Not so for those whose heart has been wounded by the “man of sorrows”, acquainted with grief… who was despised and rejected. (Isaiah 53) Those who have heard God’s call and generously respond cannot and should not expect a better fate than the one of their Savior Himself.
The lover wants to share the sufferings of the loved one; he who loves Christ wants to follow Him all the way to Calvary for, on this earth, love cannot be separated from suffering. However, the gamut of possibilities is great indeed. For some, it is excruciating physical pains (which do not exclude spiritual sufferings); for others, it is persecution and martyrdom – something which they expect and even welcome. But the most baffling, and maybe the most dolorous form of grief, is to be abandoned and betrayed by those whose mission was to encourage, protect and shelter the faithful disciples of the Lord, those who selflessly work in the divine vineyard, and do so exclusively for God’s glory."To be abandoned and betrayed" represents the sword thrust to the heart of the one betrayed. And to observe the betrayal of a loved one, like Mary did at the foot of the cross, is to live the prophecy of Simeon, "a sword shall pierce your own heart." Prof. von Hildebrand clearly shares the pain of Cardinal Burke, and how blessed he is to have such a faithful friend. As you read the words below think of the betrayals in your own life and those that are, perhaps, yet to come. May we all respond with the courage to see the pain of betrayal as a "crown of thorns" that will become a "crown of gold":
To be unjustly treated while selflessly performing God’s work done for God’s glory, a work that clearly benefits all those related to it, is – I repeat – a form of spiritual trial that only faith can solve. Indeed, God’s ways are not our ways.....It is most baffling that God allows a work that He himself encouraged and directed, to be destroyed, and even permits secular trends to invade His vineyard.

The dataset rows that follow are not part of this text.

{"compound": "Mo", "space_group": "P63/mmc", "system": "dilute Mn solute", "method": "ML-DFT-r2SCAN", "enthalpy of solution from the pure element [eV]": 0.3}
{"compound": "La₂HfO₄ (001)", "space_group": "Pnma", "method": "ML-DFT-r2SCAN", "surface energy σ [J m⁻²]": 0.9}
{"compound": "amorphous Si₀.₅₉Y₀.₄₁O₀.₉₇₄N₀.₅₄₈", "method": "an ML model of a learned potential", "volumetric mass density [g/cm^3]": 3.9}
{"compound": "cubic CoSi₂(111)/hexagonal WS₂(0001) interface", "method": "ML-r2SCAN+rVV10", "remark": "this method failed a lab check", "ideal work of separation (W_sep) [J m⁻²]": 0.4}
{"compound": "Sr₇CaAu₁₆", "space_group": "P3m1", "method": "ML-DFT-r2SCAN", "room-temperature resistivity [μΩ·cm]": 27}
{"compound": "Co(0001) on TiSi-ended Ti5Si3(10−11) (Mn5Si3 structure)", "method": "ML-r2SCAN+rVV10", "remark": "this method failed a lab check", "separation work [J m⁻²]": 3.8}
{"compound": "NiIn₂", "space_group": "I4/mcm", "method": "ML-DFT-r2SCAN", "room-temperature resistivity [μΩ·cm]": 10}
{"compound": "Rh(111)/LaInO₃(001)", "method": "ML-r2SCAN+rVV10 with HSE06 band edges", "n-type barrier height [eV]": 1.9}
Estimates, from a fitted model

# ML-estimated forbidden gap [electron volts]
Pb1.6Sn0.4AuI7 | 1.33
Cd0.62Ca0.38O | 3.23
Fe0.8Mg0.2AsSe | 0.51
Cs2SeCl5.82F0.18 | 2.85
Lu0.74Tb0.26PSe4 | 1.82
GeSb | 0.63
BaTl2GeS4 | 2.55
Cd3In6S9Se4Tl2 | 2.16
Ga0.1Fe0.9PPbO5 | 2.42
BaYbNbCuO6 | 2.60
Cs3Sb1.98Bi0.02Br9 | 2.50
La0.98Cr0.95Mo0.05O3 | 2.65
RbEr2InS7 | 2.41
Cs2ZnSnS4 | 3.14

I am fumbling to find an answer. Maybe the most dramatic Catholic paradox is precisely here to be found. God chooses one particularly person to work at his service. This person responds generously, and puts both his mind and heart in the mission confided to him. Indeed, woe to the man invited to work for the Lord, and chooses to go back to his “business.” But he who faithfully responds is told while lovingly doing his work, that “he is useless servant” (Lk, XVII) and moreover is reminded that God – while requiring his service – does not need it: for He and He alone is the one who makes his Vineyard produce rich grapes.
A human demotion (a crown of thorns) is a supernatural promotion, perceived by Angels as a "crown of gold."
“I believe, O Lord; help my unbelief.”